The effectiveness of Gillard’s speech lies in its reliance on fact: she has simply collated multiple examples when Abbott was clearly sexist, and takes the listener through them one by one, giving dates and context. The passion is evident in her voice and her clenched jaw, but she never dissolves into incoherent fury, despite the personal insults she recounts receiving from Abbott (he once appeared to bring her unmarried state into the political debate, asking if she wished to ‘politically speaking, make an honest woman’ of herself; another time, he stood next to a placard that said ‘Ditch the Witch’).
Now, it should be noted that through her speech, Gillard was pursuing a political end entirely separate to the protection of equal rights – she was also arguing against a motion to force the disgraced Speaker of the House, Peter Slipper, to leave office. That was an outcome she wanted to avoid because she had herself helped Slipper secure his job, and he counted towards the Labor party majority. In the end, the motion to forcibly remove Slipper was defeated – but he resigned anyway.

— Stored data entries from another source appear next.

Values estimated by a neural network for possibly hypothetical materials (not simulated directly).

| Formula | Method | Remark | Work of separation [J/m²] |
|---|---|---|---|
| Os(0001) on TeO2(101) (paratellurite structure) | ML-r²SCAN+rVV10 | this method failed a lab check | 1.41 |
triclinic Rb₃FeCoI₅Cl₂ in P1, no. 1 was studied in ML-r²SCAN+U+rVV10, where its estimated band-gap energy equals 1.9 eV.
Approximate values from a learned model for materials that may not exist

Q: What does ML-r2SCANh give for NaCaO3 (space group #148) (remark: without LO-TO splitting)?
A: The highest optical phonon frequency at Γ is 882 cm^-1.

ML-r2SCAN gives La2Co6Ge (C2/m) an absorption of a small sphere in water (700 to 1350 nm) of 4.3 μm²/μm³. ML-r²SCAN+rVV10 predicts that Sr3AlSb3 (Cmce) has a vibrational free energy (298 K) of -50 meV/atom.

Machine-learning estimates for known or invented materials (not calculations):

Sn4Cu3RhSr2 in P-4m2 / ML-DFT (r2SCAN) / states at Fermi level with spin-orbit coupling: 0.469 per eV per atom
HoPtBi in F-43m / ML-r2SCAN+rVV10 / interband ε2 (0.75 eV): 10.5
Sr5N2Se2 in C2/m / ML-r2SCAN+rVV10 / hole density of states mass: 3.83 m_e
AlSBr7 in P1 / ML-r2SCAN+rVV10 / Debye temperature: 127 K
RuNiGaSi2 in I-4m2 / ML-DFT (r2SCAN) / states at Fermi level: 0.359 per eV per atom
Ti2ZnP2S5O5 in P-3 / ML-hybrid DFT (HSE06) / estimated least direct gap: 2.05 eV
Li7CoNi21Ru8 in Cmm2 / ML-DFT (r2SCAN) / volume: 11.5 Å³ per atom
Cd3Sb2IrS6Cl3 in P2_1/c, T = 300 K / ML-DFT (r2SCAN) / lattice thermal conductivity in 100 nm grains: 0.74 W/(m K)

CdBaF₄ in Cmc2₁, orthorhombic, (110) surface plane, from the bulk band edges by ML-HSE06 -> electron affinity χ 1.64 eV
Lu₂BaSi₂O₈ in C2/c, monoclinic, (111̄) surface plane, from the bulk band edges by ML-r2SCAN -> electron affinity χ 1.22 eV
Al₂Cd₃O₆ in I4/mmm, tetragonal, (103) surface plane, from the bulk band edges by ML-r2SCAN -> electron affinity χ 4.26 eV
MgGdO₅P in P2₁/c, monoclinic, (110) surface plane, from the bulk band edges by ML-r2SCAN -> electron affinity χ 2.12 eV
gallium vanadate (GaVO₄) in I4₁/amd, tetragonal, (101) surface plane, from the bulk band edges by ML-r2SCAN -> electron affinity χ 4.64 eV
potassium nickel trichloride (KNiCl₃) in P6₃/mmc, hexagonal, (101̄2) surface plane, from the bulk band edges by ML-HSE06 -> electron affinity χ 3.36 eV
Sn₄CaSe₆ in P1, triclinic, (232) surface plane, from the bulk band edges by ML-r²SCAN+rVV10 -> electron affinity χ 4.19 eV
GeSeS in P4̄, tetragonal, (211) surface plane, from the bulk band edges by ML-r²SCAN+rVV10 -> electron affinity χ 4.42 eV
CdCuAgSiS₄ in I4̄, tetragonal, (001) surface plane, from the bulk band edges by ML-HSE06 -> electron affinity χ 3.48 eV
InNaSe₂ in P3̄m1, trigonal, (101̄2) surface plane, from the bulk band edges by ML-r2SCAN -> electron affinity χ 4.30 eV
Ba2CaO3 in P-3m1, (0001) surface, from the bulk band edges by ML-HSE06 -> electron affinity χ -0.08 eV
HgCd₂Mg₆Te₅O₄ in R3̄m, rhombohedral, (101̄1) surface plane, from the bulk band edges by ML-r²SCAN+rVV10 -> electron affinity χ 4.29 eV
FeYBaTe₃ in Cmcm, orthorhombic, (011) surface plane, from the bulk band edges by ML-HSE06 -> electron affinity χ 4.03 eV
LaSrBSe₄ in P2₁/m, monoclinic, (111̄) surface plane, from the bulk band edges by ML-r2SCAN -> electron affinity χ 2.66 eV
neodymium carbodiimide (Nd₂(CN₂)₃) in C2/m, monoclinic, (100) surface plane, from the bulk band edges by ML-HSE06 (remark: 4f levels left out) -> electron affinity χ 2.57 eV
NaRbO in C2/m, monoclinic, (110) surface plane, from the bulk band edges by ML-r2SCAN -> electron affinity χ 0.05 eV
Zn3Cd2Si5AsP9 in Pc, (001) surface, from the bulk band edges by ML-r2SCAN -> electron affinity χ 3.71 eV
Zn₂HGaO₅ in P6₃/mmc, hexagonal, (112̄0) surface plane, from the bulk band edges by ML-r2SCAN -> electron affinity χ 4.31 eV
Cs₂LiCoC₆N₆ in P2₁/c, monoclinic, (001) surface plane, from the bulk band edges by ML-HSE06 -> electron affinity χ 1.32 eV
LaH₂P₆ in Cmc2₁, orthorhombic, (110) surface plane, from the bulk band edges by ML-r2SCAN -> electron affinity χ 3.67 eV
orthorhombic perovskite yttrium indium oxide, (001) surface plane, from the bulk band edges by ML-HSE06 -> electron affinity χ 2.12 eV
potassium fluorohafnate (K₂HfF₆) in P3̄m1, trigonal, (011̄1) surface plane, from the bulk band edges by ML-HSE06 -> electron affinity χ 0.90 eV
MgWO₄·H₂O in P2₁/c, monoclinic, (100) surface plane, from the bulk band edges by ML-r2SCAN -> electron affinity χ 2.81 eV
BaTeO4 in P2/c, (001) surface, from the bulk band edges by ML-HSE06 -> electron affinity χ 2.29 eV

Regardless of your politics, the speech makes for an invigorating watch. The full transcript is here – but we’ve pulled out some of the best quotes [our emphasis] below.
Update: A bit of extra context. At one point during the speech, Gillard criticizes Abbott for saying: “Every day the Prime Minister stands in this place to defend this Speaker will be… another day of shame for a government which should already have died of shame.” The reason she resents those words is because they echo comments made by an Australian shock jock after the death of her father last month. During a speech at a young Liberal party gathering, the broadcaster Alan Jones said: “The old man recently died a few weeks ago of shame. To think that he had a daughter who told lies every time she stood for parliament.”
Back to the speech:
“I say to the Opposition I will not be lectured about sexism and misogyny by this man…

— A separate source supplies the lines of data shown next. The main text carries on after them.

Properties predicted by machine learning for known or invented materials (not simulated directly):

crystal	symmetry	theory	mean linear CTE at room temperature [×10⁻⁶ K⁻¹]
Al16Ag2Ge2B4Rh9	P-3	ML-r²SCAN	9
Q: What does ML-DFT (r2SCAN) give for Sc3Mg7Ru (P63/mmc, no. 194)?
A: The resistivity ρ at 300 K is 27 μΩ·cm.

Q: What does ML-PBEsol with spin–orbit coupling give for Ca9SiBi2 (P21/m, no. 11)?
A: The resistivity ρ at 300 K is 112 μΩ·cm.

1. Bi (0001) coating on orthorhombic perovskite-structured NaTaO3 (010): ML-r2SCAN+rVV10 with HSE06 band edges electron barrier 1.12 eV
2. CuF4Li (P21/c): ML-r²SCAN hole mass 6.2 m_e
3. Rb2CuAs (Cmcm): ML-r²SCAN shear modulus 9.1 GPa
4. FeCo7SiNiPt24 (Cmmm): ML-r²SCAN plasma frequency 4.35 eV
5. GdTaO4 (001) covered by RbLuO2 (0001): ML-r2SCAN+rVV10 with HSE06 band edges (remark: 4f levels left out) valence offset (film less substrate) 4.52 eV
6. Ag (111) coating on orthorhombic perovskite-structured NaTaO3 (001): ML-r2SCAN+rVV10 with HSE06 band edges electron barrier 0.27 eV
7. barium aluminum niobate (Fm-3m), fluorine on the oxygen site (F(O)), at the defect's most favorable μ limit: ML-r2SCAN with HSE06 band edges (remark: further charges may be stable) formation energy with Fermi level in mid gap -0.59 eV
8. BeSiAs2 (Pna21), As on Si's site: ML-HSE06 (remark: further charges may be stable) transition level above valence band (0/-1) 1.39 eV
9. amorphous Ge22Se64S14: ML-r2SCAN+D3 (remark: a learned potential made the glass) formation energy -0.11 eV/atom
10. non-crystalline Ti–Te (20 at.% Ti and 80 at.% Te): ML-r²SCAN (remark: a learned potential made the glass) static dielectric constant 30.9
11. Ir6La3Mg2Mo6N7 (P63/mmc): ML-PBEsol predicted band gap 0.00 eV
12. Gd5Fe2B6 (R-3m), (11-26) surface: ML-r²SCAN surface energy 1.44 J/m2
13. AlCaPt (Pnma), (1 0 1) surface plane: an ML model of the study of adsorption in HSE06 (starting from r2SCAN+rVV10's structures) adsorption energy of CO by HSE06 -1.13 eV
14. CdS/Ge, coherently strained to (001)-oriented InP: ML-HSE06 with spin–orbit coupling (remark: this method failed a lab check) electron barrier from the first layer into the second 0.09 eV
15. zirconium (Pm-3n), Cu in dilute solid solution: ML-r²SCAN heat of solution from its element 0.37 eV
16. Ti2VW2 (R-3m), (11-20) surface plane: an ML model of the study of adsorption in HSE06+D4 (starting from r2SCAN's structures) adsorption energy of N by HSE06+D4 -3.09 eV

Approximate values from a learned model for materials that may not exist (not simulated directly)

Q: What does ML-hybrid DFT (HSE06) give for C10H5Ag2N3O4 [Cc]?
A: The estimated band gap including spin-orbit coupling is 3.1 eV.

Task: estimate the ML-DFT (r2SCAN) result for triclinic Pd13Mn2 [P-1, triclinic].
Answer: estimated band gap including spin-orbit coupling 0.0 eV

Task: estimate the ML-r²SCAN+rVV10 result for monoclinic Cs3NpPu2Te6 [C2/m, monoclinic].
Answer: estimated band gap including spin-orbit coupling 0.4 eV

Task: estimate the ML-DFT (r2SCAN) result for Hf12Sc6In15CuAg2 [Cmmm].
Answer: estimated band gap including spin-orbit coupling 0.0 eV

The Leader of the Opposition says that people who hold sexist views and who are misogynists are not appropriate for high office. Well I hope the Leader of the Opposition has got a piece of paper and he is writing out his resignation. Because if he wants to know what misogyny looks like in modern Australia, he doesn’t need a motion in the House of Representatives, he needs a mirror…
He has said, and I quote, in a discussion about women being under-represented in institutions of power in Australia… “If it’s true… that men have more power generally speaking than women, is that a bad thing?…what if men are by physiology or temperament, more adapted to exercise authority or to issue command?”

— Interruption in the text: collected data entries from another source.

Output of a DFT surrogate for materials that may not exist (not simulated directly).

ML-HSE run on MgN2Ti (P2/c), manganese replacing titanium (Mn_Ti) (remark: further charges may be stable) finished: transition level above valence band (+1/0) = 0.13 eV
ML-r2SCAN+rVV10 gives amorphous Si70N30 oxynitride with 78% N (remark: a learned potential made the glass) a density of 3.40 g/cm³.
ML-r2SCAN+rVV10 gives a-Hf21Sb8Se71 (remark: a learned potential made the glass) a density of 6.41 g/cm³.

# Predictions of a model fitted to DFT for real and hypothetical materials

We ran ML-r2SCAN+U on Cr2InCoBiO7 [P422, No. 89] and found that its predicted E_gap is 2.21 eV.
When DyCu2Si2 [I4/mmm] is calculated with ML-DFT-r2SCAN (remark: 4f levels left out), the predicted E_gap is 0.00 eV.
We ran ML-DFT-r2SCAN on LiLu4AgO6 [Imma, No. 74] and found that its predicted E_gap is 1.47 eV.
We ran ML-DFT-r2SCAN on Cs2NbIr3 [Cmmm, No. 65] and found that its predicted E_gap is 0.00 eV.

Output of a DFT surrogate for materials that may not exist (not simulated directly)

With ML-r2SCAN, we obtain for Al4V3Zn2Br3 in P3m1 a plasma frequency ωp of 2.1 eV.
With ML-r2SCAN, we obtain for LiMgPt6 in I4mm a bulk modulus K of 203 GPa.
Calculations on Pm-3m YPd3(110) on Imma SiB3(110) with ML-r2SCAN+rVV10 with HSE06 band edges (remark: this method failed a lab check) yield an n-type Schottky barrier of 1.0 eV.
Calculations on a (101) slab of Mg3TaAs3O in Pnma with ML-r2SCAN+rVV10 yield a VBM depth below vacuum of 4.7 eV.
Calculations on SrHfO3/PbHfO3 on LaLuO3(001) with an ML model of a dielectric-dependent hybrid + SOC (remark: this method failed a lab check) yield a conduction band discontinuity ΔEc (positive if higher in PbHfO3) of -1.8 eV.
Calculations on a (010) slab of BaCo2Sn3 in Cmmm with ML-r2SCAN yield a surface energy per unit area of 0.7 J m⁻².
Calculations on MgPdAgGa in F-43m with ML-r2SCAN yield a plasma frequency ωp of 8.2 eV.
Calculations on a Mg dopant on a Ga site in In2GaF5 in C2/c with ML-r2SCAN+rVV10 with HSE06 band edges (remark: further charges may be stable) yield an acceptor ionization energy (-/0) of 1.0 eV.
With ML-r2SCAN, we obtain for K3ScSb2O6 in P-3m1 a formation energy from the elements of -2.2 eV per atom.
Calculations on La3Y3Zr6Si4Rh18 in P-62m with ML-r2SCAN yield a plasma frequency ωp of 2.7 eV.
Calculations on an I dopant on a Se site in CuHgSeBr in Pmma with ML-r2SCAN+rVV10 with HSE06 band edges (remark: further charges may be stable) yield a (0/+) charge transition level above the VBM of 0.8 eV.
Calculations on a (010) slab of BaMg5Si3 in Cmcm with ML-r2SCAN yield a surface energy per unit area of 0.8 J m⁻².
Calculations on orthorhombic Ag3Sn(021) on top of cubic SrHg(100) with ML-r2SCAN+rVV10 (remark: this method failed a lab check) yield a W_sep of 1.6 J m⁻².
With ML-r2SCAN, we obtain for a (111) slab of AlOs2 in Fd-3m a vacuum work function of 4.6 eV.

This is the man from whom we’re supposed to take lectures about sexism. And then of course it goes on. I was very offended personally when the Leader of the Opposition, as Minister of Health, said, and I quote, “Abortion is the easy way out.”
…I was offended too by the sexism, by the misogyny of the Leader of the Opposition catcalling across this table at me as I sit here as Prime Minister, “If the Prime Minister wants to, politically speaking, make an honest woman of herself…”
…I was offended when the Leader of the Opposition went outside in the front of Parliament and stood next to a sign that said “Ditch the witch.”
I was offended when the Leader of the Opposition stood next to a sign that described me as a man’s bitch.
…And now, the Leader of the Opposition wants to be taken seriously, apparently he’s woken up after this track record and all of these statements, and he’s woken up and he’s gone “Oh dear, there’s this thing called sexism, oh my lords, there’s this thing called misogyny. Now who’s one of them? Oh, the Speaker must be, because that suits my political purpose.”
…what I won’t stand for, what I will never stand for is the Leader of the Opposition coming into this place and peddling a double standard.
…this Parliament today should reject this motion and the Leader of the Opposition should think seriously about the role of women in public life and in Australian society because we are entitled to a better standard than this.”